Multithreaded parallel Python through OpenMP support in Numba

Tim Mattson

Abstract

A modern CPU delivers performance through parallelism. A program that exploits the performance available from a CPU must run in parallel on multiple cores. This is usually best done through multithreading. Threads belong to a process and share the memory associated with that process. The most popular approach for writing multithreaded code is to use directives to tell the compiler how to convert code into multithreaded code. The most commonly used directive-based API for writing multithreaded code is OpenMP. Python is not designed for parallel programming with threads. The GlobalInterpreterLock (GIL) prevents multiple threads from simultaneously accessing Python objects. This effectively prevents data races and makes Python naturally thread safe. Consequently, the GIL prevents parallel programming with multiple threads and therefore keeps Python from accessing the full performance from a CPU. In this talk, I describe a solution to this problem.

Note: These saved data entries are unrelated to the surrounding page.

# A fitted model's guesses for possibly hypothetical materials

compound & space group & theory & result \\
\hline
monoclinic Ba$_2$Sr(VO)$_2$(PO$_4$)$_4$ & Pc & ML-r2SCAN & hole mass 12 m_e \\
monoclinic LiLaLuBiO$_6$ & P2$_1$ & ML-r2SCAN & hole mass 4 m_e \\
Na3NbTe2Se2 & C2/c & ML-r2SCAN+rVV10 & hole mass 1.1 m_e \\
WMoSeS3 & P3m1 & ML-r2SCAN+rVV10 & hole mass 0.9 m_e \\
hexagonal rubidium sulfide & P6$_3$/mmc & ML-r2SCAN+rVV10 & hole mass 1.7 m_e \\
triclinic GdLuScAlSe$_6$ & P1 & ML-r2SCAN+U & hole mass 0.8 m_e \\
orthorhombic KNbV$_2$O$_8$ & Pnma & ML-r2SCAN & hole mass 7 m_e \\
trigonal TlCaVCl$_6$ & P-31c & ML-r2SCAN+U+rVV10 & hole mass 2.8 m_e \\
rhombohedral KBe$_2$CrF$_8$ & R-3 & ML-r2SCAN+U & hole mass 28 m_e \\
Sr2Mn3SeClO9 & P-4 & ML-r2SCAN+U & hole mass 10 m_e \\
CaCuO(PO4) & P212121 & ML-r2SCAN & hole mass 6 m_e \\
monoclinic KInGe$_2$O$_6$ & C2/c & ML-r2SCAN & hole mass 5 m_e \\
triclinic K$_4$P$_4$O$_{12}$·2H$_2$O & P-1 & ML-r2SCAN & hole mass 26 m_e \\
half-Heusler ThPtSn & - & ML-r2SCAN & hole mass 0.5 m_e \\
tetragonal ordered K$_{0.5}$Rb$_{0.5}$H & P4/nmm & ML-r2SCAN & hole mass 1.6 m_e \\
tetragonal Rb$_3$Ge$_2$Cl$_7$ & I4/mmm & ML-r2SCAN+rVV10 & hole mass 0.18 m_e \\
monoclinic LiBi$_2$RuO$_6$ & P2$_1$/c & ML-r2SCAN & hole mass 1.7 m_e \\
triclinic Sr$_2$La$_3$Ga$_2$Cu$_3$O$_{11}$ & P-1 & ML-r2SCAN & hole mass 4 m_e \\
rhombohedral ZrNb$_2$CdP$_2$RuO$_{14}$ & R3m & ML-r2SCAN & hole mass 10 m_e \\
tetragonal ordered Ba$_{0.5}$Sr$_{0.5}$MgSi$_2$O$_6$ & I4$_1$/acd & ML-r2SCAN & hole mass 7 m_e \\
monoclinic CuGe$_2$Bi$_5$Se$_2$S$_{10}$ & C2/c & ML-r2SCAN+rVV10, averaged at 300 K & mean hole mass 1.8 mₑ \\
cubic CsMg$_4$B$_3$N$_6$ & P-43m & ML-r2SCAN & hole mass 2.9 m_e \\
monoclinic HgSb$_2$Se$_2$Cl$_2$ & C2/m & ML-r2SCAN+rVV10 & hole mass 0.4 m_e \\
trigonal AcAlNpO$_6$ & P312 & ML-r2SCAN & hole mass 19 m_e \\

Approximate values from a learned model for known or invented materials (not first-principles results)

Formula; Symmetry; Method; Predicted band gap [eV]
Tc3SnCu3CaO12; R-3, rhombohedral; ML-HSE06; 1.85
Surrogate-model predictions for materials that may not exist

compound	method	band offset VBM(Sr$_3$P$_2$O$_8$) − VBM(Si$_2$N$_2$O) [eV]
rhombohedral Sr$_3$P$_2$O$_8$(0001) on orthorhombic Si$_2$N$_2$O(110)	ML-r²SCAN+rVV10 with HSE06 band edges	-1.16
Estimates, from a fitted model

compound | ML-estimated ionization energy [eV]
PbCuSeF is 5.12
NaTaSe$_{2}$ is 3.24
Cs$_{3}$GdCl$_{6}$ is 6.87
Eu$_{0.94}$Ca$_{0.06}$O is 2.72
CH$_{5}$N$_{2}$SnCl$_{3}$ is 6.83
AlH$_{5}$CI$_{3}$N$_{2}$ is 5.74
TiBr3.0362Cl0.1938 is 6.04
Na$_{1.6}$Li$_{0.4}$O is 4.07
ZrO$_{1.17}$Se$_{0.83}$ (P$\bar{3}$m1) is 6.42
KNbTe$_{2}$ is 2.94
Co2NiRh2S6 is 5.79
K$_{2}$PtP$_{4}$C$_{4}$Br$_{2}$ is 5.85
BeSnP$_{2}$ is 5.59
Ti$_{0.2}$In$_{0.8}$N is 5.67
ZnSe$_{0.99}$O$_{0.01}$ (F$\bar{4}$3m) is 6.65
PbC3Cl14 is 8.36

Output of a DFT surrogate for materials that may not exist.

Within ML-r2SCAN+rVV10 with HSE06 band edges, the CoSi2(110)–single-layer GeS interface (remark: this method failed a lab check) is found to have an electron barrier height of 1.23 eV.
Within ML-r2SCAN+rVV10 with HSE06 band edges, the TaS2–single-layer HfSe2 interface (remark: this method failed a lab check) is found to have an electron barrier height of 1.14 eV.
Within ML-r2SCAN+rVV10 with HSE06 band edges, the Mo(111)–single-layer h-BN interface (remark: this method failed a lab check) is found to have an electron barrier height of 1.89 eV.
the Ru(0001)–single-layer GeSe interface was studied in ML-r2SCAN+rVV10 with HSE06 band edges (remark: this method failed a lab check), where its electron barrier height equals 0.81 eV.
the Nb(110)–single-layer ZrNCl interface was studied in ML-r2SCAN+rVV10 with HSE06 band edges (remark: this method failed a lab check), where its electron barrier height equals -0.15 eV.
Within ML-r2SCAN+rVV10 with HSE06 band edges, the Cd(0001)–single-layer α-In2Se3 (tetrahedral In down) interface (remark: this method failed a lab check) is found to have an electron barrier height of 0.08 eV.
Within ML-r2SCAN+rVV10 with HSE06 band edges, the NiTe2–single-layer h-BN interface (remark: this method failed a lab check) is found to have an electron barrier height of 3.41 eV.
Within ML-r2SCAN+rVV10 with HSE06 band edges, the VSe2–single-layer SnSe interface (remark: this method failed a lab check) is found to have an electron barrier height of 1.46 eV.
Within ML-r2SCAN+rVV10 with HSE06 band edges, the Bi(01-12)–single-layer SnS interface (remark: this method failed a lab check) is found to have an electron barrier height of 1.01 eV.
the graphite–single-layer MoS2 interface was studied in ML-r2SCAN+rVV10 with HSE06 band edges (remark: this method failed a lab check), where its electron barrier height equals 0.37 eV.
the Sn(101)–single-layer BiOBr interface was studied in ML-r2SCAN+rVV10 with HSE06 band edges (remark: this method failed a lab check), where its electron barrier height equals -0.35 eV.
monolayer TiS3 on TiC(100) was studied in ML-r2SCAN+rVV10 with HSE06 band edges (remark: this method failed a lab check), where its electron barrier height equals 0.24 eV.
Within ML-r2SCAN+rVV10 with HSE06 band edges, the In(101)–single-layer PbI2 interface (remark: this method failed a lab check) is found to have an electron barrier height of -0.26 eV.
monolayer Bi2Se3 on Bi(01-12) was studied in ML-r2SCAN+rVV10 with HSE06 band edges (remark: this method failed a lab check), where its electron barrier height equals -0.75 eV.
the TiSe2–single-layer WS2 interface was studied in ML-r2SCAN+rVV10 with HSE06 band edges (remark: this method failed a lab check), where its electron barrier height equals 1.60 eV.
monolayer MoSSe (S side down) on VN(100) was studied in ML-r2SCAN+rVV10 with HSE06 band edges (remark: this method failed a lab check), where its electron barrier height equals 0.20 eV.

Q: What does ML-r²SCAN+rVV10 shifted to the HSE06 gap give for C8H8Cl2S4Mg [Ccce]?
A: The Abbe number is 20.9.

Q: What does ML-r²SCAN+rVV10 shifted to the HSE06 gap give for Tl2CdBr2Cl2 [Ama2]?
A: The Abbe number is 18.9.

Q: What does ML-r²SCAN+U shifted to the HSE06 gap give for SnAl2TeO6 [C2/c]?
A: The Abbe number is 19.8.

Q: What does ML-r²SCAN+U+rVV10 shifted to the HSE06 gap give for Sr3Pb3VTe8 [P-3m1]?
A: The Abbe number is 7.7.

Q: What does ML-r²SCAN+U+rVV10 shifted to the HSE06 gap give for RbTlMnCl4 [P21/m]?
A: The Abbe number is 30.1.

Task: estimate the ML-r²SCAN shifted to the HSE06 gap result for Na3TlI6 [R-3].
Answer: Abbe number 6.10

Q: What does ML-r²SCAN+rVV10 shifted to the HSE06 gap give for Sb2MoOsPbO11 [P1]?
A: The Abbe number is 9.3.

Q: What does ML-r²SCAN+U shifted to the HSE06 gap give for Sr14CoMnO16 [Pmmm]?
A: The Abbe number is 26.7.

Q: What does ML-r²SCAN+rVV10 shifted to the HSE06 gap give for C5F11ClN4O [P21]?
A: The Abbe number is 47.0.

Task: estimate the ML-r²SCAN+rVV10 shifted to the HSE06 gap result for P4Ba6O6 [P-1].
Answer: Abbe number 8.0

Q: What does ML-r²SCAN+rVV10 shifted to the HSE06 gap give for RbThSe2F [P21/m]?
A: The Abbe number is 12.9.

Q: What does ML-r²SCAN shifted to the HSE06 gap give for Cs3BF6 [R-3]?
A: The Abbe number is 100.

Q: What does ML-r²SCAN+rVV10 shifted to the HSE06 gap give for Rb2(SH)I [P21/m]?
A: The Abbe number is 28.0.

Task: estimate the ML-r²SCAN shifted to the HSE06 gap result for Ba2Sr4Nb6O21 [P21].
Answer: Abbe number 25.9

Task: estimate the ML-r²SCAN+rVV10 shifted to the HSE06 gap result for Cs8Tl2Re3Se4Cl7 [Cmmm].
Answer: Abbe number 9.4

Task: estimate the ML-r²SCAN+U shifted to the HSE06 gap result for Ba2HgSrCr2F14 [C2/c].
Answer: Abbe number 63

Q: What does ML-r²SCAN+U+rVV10 shifted to the HSE06 gap give for Na2MgO2 [I4/mmm]?
A: The Abbe number is 26.5.

Task: estimate the ML-r²SCAN+rVV10 shifted to the HSE06 gap result for (ClH4)2S2O8 [P21/c].
Answer: Abbe number 59.5

Q: What does ML-r²SCAN+U shifted to the HSE06 gap give for Zn3CoTe4 [C2/m]?
A: The Abbe number is 8.0.

Q: What does ML-r²SCAN+U shifted to the HSE06 gap give for BaCoAuO6 [C2]?
A: The Abbe number is 7.0.

Q: What does ML-r²SCAN shifted to the HSE06 gap give for K4Ce3O7(O2) [Cm]?
A: The Abbe number is 19.2.

Task: estimate the ML-r²SCAN+U shifted to the HSE06 gap result for K2SrMnV2O8 [P-3m1].
Answer: Abbe number 22.7

Task: estimate the ML-r²SCAN+rVV10 shifted to the HSE06 gap result for Cs2RbTlBr4 [P2/m].
Answer: Abbe number 26.9

Q: What does ML-r²SCAN+rVV10 shifted to the HSE06 gap give for Rb2AlAsH6 [Pc]?
A: The Abbe number is 19.5.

We implement OpenMP in Python so programmers can easily annotate their code and then let the Numba just- in-time (JIT) compiler generate multithreaded, OpenMP code in LLVM, thereby bypassing the GIL. We describe this new multithreading system for Python and and show that the performance in our early tests is on par with the analogous C code.

Bio

Tim Mattson is a parallel programmer obsessed with every variety of science (Ph.D. Chemistry, UCSC, 1985). In 2023 he retired after a 45-year career in HPC (30 of which were with Intel). During his long career he has had the privilege of working with smart people on great projects including: (1) the first TFLOP computer (ASCI Red), (2) Parallel programming languages … Linda, Strand, MPI, OpenMP, OpenCL, OCR and PyOMP (3) two different research processors (Intel’s TFLOP chip and the 48 core SCC), (4) Data management systems (Polystore systems and the TileDB Array-based storage engine), (5) the GraphBLAS API for expressing graph algorithms as sparse linear algebra. Tim has over 150 publications including six books on different aspects of parallel computing.